## WHAT TO WORK ON
Answer these questions using the remembrance of a father below.
1. At about what time did the father come home from work?
2. Where did he take the kids swimming on hot summer nights?
3. How old was he when he died?

The best part of the day was when he came home from work at 4:30 or so. My brothers and I rushed out of the house to his car, clamoring for his attention. “Daddy’s home,” we’d shout, giving him hugs and smiles as he reached into his pockets to pull out four pieces of candy, dropping them into our impatient hands. Many times, there was no candy, as money was tight, and the best he had to offer was hugs and smiles back to his rambunctious offspring.
He was well loved and regarded by everyone: family, friends, neighbors. My mother’s sisters did all they could to please him at holiday and Sunday dinners, as he had a picky appetite. Kids in the neighborhood revered him, coming around on hot summer nights to tag along when he’d take us to Robin’s Pond for night swimming. My girlfriends loved him as he never bristled at playing the role of chauffeur, and taxied us wherever we needed to go.
I was proud to call him my dad, especially when I compared him to the fathers of my friends and neighbors, the ones who drank their paychecks and had no time to play with their kids because they were too busy “down at the club.” He was an active part of the house, not a dad who retreated to his chair and TV, or to his basement to work alone on some project.
His unexpected death at age 45 was tragic. I was 15 and understood little of life, even less of death. Suddenly there was a massive hole in my life, which my father once fully occupied. It was at his wake that I saw more of the man than I ever knew existed.

## DATA EXCERPTS

First-principles data

[HSE] SrSe₄ in No. 15: volume = 28.6 Å³/atom
[r²SCAN+D4] Cs₄RbCuO₂Te in No. 123 (remark: doubtful): hole mass (harmonic mean over directions) = 2.398 m_e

Computed values

RPBE//rev-vdW-DF2 predicts that scission of surface-bound Rh(C2H4)Cl2 into surface-bound RhCl2 and C2H4 on Rh(111) (remark: this method puts whole depositions too far uphill) has a ΔE_r (each adsorbed species calculated separately) of 0.12 eV.
r2SCAN gives the recoil ejection of O from the surface of fluorinated monoclinic HfO2(001), with 7.6 bridging F per nm² (kick along the outward normal to the O atom, which has 2 O-Hf bonds to the surface and lies 0.21 Å below the highest atom, 1.06 nm² cell at 0 K) (remark: not checked against measurements) an energy to remove a neutral O atom to infinity without relaxation of 9.79 eV.
B3LYP-D4/C-PCM predicts that the first transition state in the aqueous oxidation of the Ge-Si bond of Ge(OH)3-SiH3 (a cluster model of SiGe) by peracetic acid (3 further explicit waters, etchant at 1 mol/L, multistep oxidation; at this point: Si-O forms and 2 H transfers) has a r(Ge–Si_leaving) of 2.411 angstrom and an imaginary frequency magnitude of 152 cm⁻¹.
rev-vdW-DF2 gives AlBr3* → AlBr2* + Br* on the Al-terminated Al3Ti(110) surface (remark: this method missed its lab check) an activation energy (E_a) relative to the adsorbed reactant state of 0.09 eV and an E_a,app (from the gas-phase reactant) of -2.10 eV.
CCSD(T)//ωB97X-D3(BJ) gives the gas-phase dissociative electron attachment e⁻ + SiPh(OMe) → SiPh⁻ + OCH3 (remark: not checked against measurements) a thermochemical reaction threshold ΔE(0 K) of 3.50 eV.
r2SCAN predicts that wurtzite GaN with Dy on 16.7% of the cation sites (stress-free, one quasi-random Ga40Dy8N48 cell, lowest unconstrained path found for polarization reversal in 48 formula units) (remark: not checked against measurements) has an energy barrier to polarisation reversal, ΔE_b of 87.9 meV per formula unit.
r2SCAN ΔSCF on r2SCAN+rVV10 geometries gives a C atom (bonded to O and W, and to 3 Ru of the surface; one of 2 alike) of intact adsorbed W(CO)6 on bare (0001)-oriented ruthenium surface (coverage 0.99 per nm²) (remark: its lab check passed, but had no case like this; at best metastable, as a reacted form is lower) a C 1s binding energy (referenced to the Fermi level, calibrated to one measured line) of 285.05 eV.
HSE06 predicts that Ru on Sn's site in α-SnO in P4/nmm (remark: this method missed its lab check) has a sole stable charge state of 0.00 e.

First-principles data

Within r2SCAN meta-GGA, the (111) surface of TaNbCo6 [Fm-3m] is found to have a surface energy per unit area of 2.53 J m⁻².
Li2Mg2InGa3Al2Te8 [P21] was studied in r2SCAN+rVV10, where its theoretical density equals 4.41 g/cm^3 and its cohesive energy equals 3.22 eV/atom.
Within r2SCAN+U with the gap of HSE06, with independent particles, Cu2Pd3O8 [C2/m] is found to have an Im(ñ) of the film at 248 nm of 2.11 and a thin-film refractive index (n) at λ = 248 nm of 2.87.
Hf5Si3 [I4/mcm] was studied in DFT (PBEsol), where its atomic volume equals 17.9 Å^3/atom.
IrSb2 [P21/c] was studied in r2SCAN+rVV10, where its theoretical density equals 10.90 g/cm^3, its decomposition energy (negative if stable) equals -87 meV/atom and its cohesive energy equals 4.83 eV/atom. Measurements on it find a density of 10.98 g/cm³ (300 K).
calcite-type ScBO3 [R-3c] (temperature: 300, grain: 20) was studied in r2SCAN meta-GGA, where its phonon thermal conductivity κph in the direction where it is highest, from the Boltzmann equation with r2SCAN at 300 K equals 18.34 W/(m·K), its κL (avg., isotopically pure, 300 K, r2SCAN-BTE) equals 18.13 W/(m·K), its Γ_4ph/Γ_total of heat-carrying phonons at 300 K (r2SCAN, BTE) equals 5.0 %, its r2SCAN BTE mean free path Λ50 at 50% thermal conductivity accumulation at 300 K equals 33.1 nm, its r2SCAN-BTE κl ∥ a at 300 K equals 18.34 W/(m·K) and its κL along b at 300 K (r2SCAN, phonon BTE) equals 18.34 W/(m·K). Experiment gives it a thermal conductivity of 23 W/(m K) (along c, 300 K, absolute steady-state longitudinal heat flow).
Within Meep, on r2SCAN with the gap of HSE06, 2H-MoTe2 is found to have a wire-grid polarisation extinction ratio for 365 nm light of 37.2 dB and a wire-grid polarizer transmittance at 365 nm of 62 %.
Within r2SCAN+rVV10, a Cs3KNa2Y2(O2)F10(001) slab [C2/c] is found to have a surface energy per unit area of 0.47 J m⁻².
Ni2IrPt2 [C2/m] was studied in r2SCAN+rVV10, where its average interband ε2 from 800 to 2500 nm equals 69.9, its volume-normalized absorption cross-section of a small spherical particle in water, averaged over λ = 700–1350 nm equals 2.4 μm² per μm³ and its volume-normalized absorption cross-section of a small spherical particle in water, averaged over λ = 400–700 nm equals 10.2 μm² per μm³.
LiCuO2 [C2/m] (temperature: 300, mass of: Li, mass: 23.0) was studied in Boltzmann equation in r2SCAN+U, with Li's mass set to 23, where its Tr(κph)/3 at T = 300 K from the phonon Boltzmann equation at the r2SCAN+U level, with one atomic species assigned a different mass equals 11.00 W/(m·K), its phonon thermal conductivity κph in the best heat-conducting direction at 300 K with the mass of one atomic species altered (Boltzmann transport, r2SCAN with a Hubbard U correction) equals 22.97 W/(m·K), its smallest principal value of the lattice thermal conductivity tensor at 300 K from the Boltzmann transport equation with r²SCAN+U and a modified mass for one element equals 3.98 W/(m·K), its ratio of highest to lowest directional lattice thermal conductivity at 300 K from the Boltzmann transport equation with r2SCAN+U and a modified atomic mass for one element equals 5.78, its average isotopically pure lattice thermal conductivity at 300 K (BTE, r2SCAN+U, atomic mass of one element modified) equals 11.26 W/(m·K) and its mean relative phonon linewidth at 300 K (BTE, r2SCAN+U, one element's mass changed) equals 3.18 %.
Bi2O3F [Pn-3m] was studied in r2SCAN+rVV10, where its maximum local magnetic moment equals 0.25 μB, its μ_0M_s equals 0.12 T, its unsigned degree of spin polarisation at EF equals 67 % and its energy of the lowest non-ferromagnetic order relative to the ferromagnetic state equals 10 meV per magnetic atom.
Within r2SCAN meta-GGA, BaIrF6 [R-3] is found to have a formation energy from the elements of -2.73 eV/atom.
GeSi7C8 [P63mc] was studied in Meep, on r2SCAN with the gap of HSE06, where its metalens zone efficiency at 532 nm equals 67 %.
BiInGe2Te6 [R3] (temperature: 900, bands: hse06, carriers: electrons, doping: 19) was studied in AMSET without the carriers' screening of phonons (r2SCAN's bands fitted to HSE06's, with spin-orbit coupling), where its intrinsic electron–polar-phonon scattering rate at 900 K equals 183.6 per ps and its thermoelectric power from AMSET for 10¹⁹ electrons/cm³ at 900 K equals -428 uV/K.
Within r2SCAN+U, Na2FeO4 [Cmcm] is found to have a formation energy from the elements of -1.31 eV/atom. Experiment gives Na2FeO4 (phase not stated) a formation enthalpy of -251 kcal/mol, or -1.55 eV/atom.
Within HSE06 hybrid DFT, Ga2AlN3 [P3m1] is found to have a calculated band gap of 3.05 eV. Experimentally, Ga2AlN3 (alloy, P63mc) has a band gap of 4.09 eV (film, photoluminescence peak).
Cu2AuTaTe4 [P-3m1] was studied in r2SCAN+rVV10, where its total magnetic moment per atom equals 0.00 μB/atom.
Within r2SCAN meta-GGA, the (101) surface of NaPb4LaSe6 [I41/amd] is found to have a surface energy per unit area of 0.27 J m⁻².
The (20-27) surface of Nb4CAs3 [P63/mmc] was studied in r2SCAN meta-GGA, where its surface energy per unit area equals 2.12 J m⁻².
Within r2SCAN+rVV10, Hg3As4O8 [P21/c] is found to have a theoretical density of 6.73 g/cm^3, a decomposition energy (negative if stable) of 76 meV/atom and a cohesive energy of 3.47 eV/atom.
Within r2SCAN, for the best-conducting or the mean polarisation, NbTeS4 [P21/c] is found to have a lowest plasmon energy (best-conducting or mean polarization) of 2.30 eV.
Within Boltzmann equation in PET-MAD, on a structure that the potential relaxed and DFT didn't, Zn2Te3O8 [C2/c] (temperature: 300) is found to have an orientationally averaged κph at T = 300 K from the BTE with MLIP force constants of 1.90 W/(m·K), a mean lattice contribution to the thermal conductivity at 300 K with all elements monoisotopic (Boltzmann equation, machine-learnt potential) of 1.91 W/(m·K), a mean frequency-normalised phonon linewidth at 300 K from MLIP-based Boltzmann transport of 3.52 %, a proportion of lattice thermal conductivity due to interband phonon tunnelling at 300 K (Boltzmann transport, machine-learned interatomic potential) of 21.53 %, a four-phonon scattering fraction for heat-carrying phonons at 300 K (BTE, MLIP) of 11.6 % and a phonon mean free path at 50% cumulative lattice thermal conductivity at 300 K (BTE, machine-learning potential) of 13.9 nm.
Cr2SiB2 [Cmmm] (spin-orbit: if heavy) was studied in phonons alone in r2SCAN, at 300 K, where its phonon-limited electrical resistivity at 300 K (r2SCAN, including any spin-orbit correction) equals 15.70 μΩ·cm and its electronic mean free path ℓ at T = 300 K from r²SCAN, with any spin–orbit coupling correction included equals 12.8 nm.
PaCuGe [P63/mmc] was studied in r2SCAN meta-GGA, where its transport spin polarisation Pt (negative for minority spin) equals 0.00 %, its minimum plasma frequency over all directions equals 1.24 eV, its largest principal plasma frequency equals 1.49 eV, its resistivity × mean free path (ρλ) equals 53.1 10⁻¹⁶ Ω m², its ρλ along the best axis equals 42.3 10⁻¹⁶ Ω m² and its ρ0λ along the worst transport axis equals 60.8 10⁻¹⁶ Ω m².
Ag2BiNi2V2O8(AsO4) [I41/acd] (temperature: 150) was studied in Boltzmann equation in r2SCAN+U (remark: without scattering by spins), where its κl,avg (150 K, phonon BTE, r2SCAN+U) equals 1.30 W/(m·K), its κ_lat along the lowest-conductivity axis (T = 150 K, BTE, r²SCAN+U) equals 1.20 W/(m·K) and its lattice thermal conductivity anisotropy κ_max/κ_min at 150 K (r2SCAN+U, BTE) equals 1.13.
Within r2SCAN meta-GGA, Be3SiP2S2 [P-4m2] (carriers: holes, per-atom: 0.1) is found to have a r2SCAN superconducting transition temperature at a doping of 0.1 holes per atom of 1.6 K, a r2SCAN-based critical temperature for superconductivity in anisotropic theory under p-type doping of 0.1 holes per atom of 1.6 K, an electron-phonon coupling strength calculated with r2SCAN at a hole concentration of 0.1 per atom of 0.44 and an ω_log (r2SCAN, 0.1 holes/atom) of 25.3 meV.
PtSnS [R3] (temperature: 300) was studied in Boltzmann equation in r2SCAN, where its mean phonon thermal conductivity at 300 K calculated with the r2SCAN functional equals 5.98 W/(m·K), its lattice thermal conductivity along the least conductive direction at 300 K (BTE, r2SCAN) equals 5.31 W/(m·K), its max-to-min anisotropy ratio of the phonon thermal conductivity at 300 K from r²SCAN BTE calculations equals 1.38, its mean relative phonon linewidth at 300 K (r2SCAN) equals 0.4 % and its Wigner coherence term as a fraction of the total lattice thermal conductivity at 300 K (r2SCAN, Boltzmann transport) equals 3.14 %.
Ti2GaC MAX phase was studied in r2SCAN meta-GGA, where its total magnetic moment per atom equals 0.00 μB/atom.
Within r2SCAN+rVV10, NaInSb2 [Aem2] is found to have a theoretical density of 5.15 g/cm^3, a decomposition energy (negative if stable) of 72 meV/atom, a cohesive energy of 2.58 eV/atom and a DOS at the Fermi level of 0.05 per eV per atom.
Within r2SCAN meta-GGA, ZnMoSeO6 [P21212] is found to have an electronic dielectric permittivity εel (r2SCAN meta-GGA) of 4.54.
Within phonons at Γ and the response to a field (r2SCAN), TlCu3S2 [P-3m1] (temperature: 900, bands: hse06, carriers: holes, doping: 19) is found to have a static dielectric constant used in AMSET of 14.8 and an effective polar phonon energy of 9 meV.
Within r2SCAN meta-GGA, BaPb2 [R-3m] is found to have a bulk modulus B of 29 GPa.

## WORKED SOLUTION
1. At 4:30 or so.
2. Robin's Pond.
3. 45.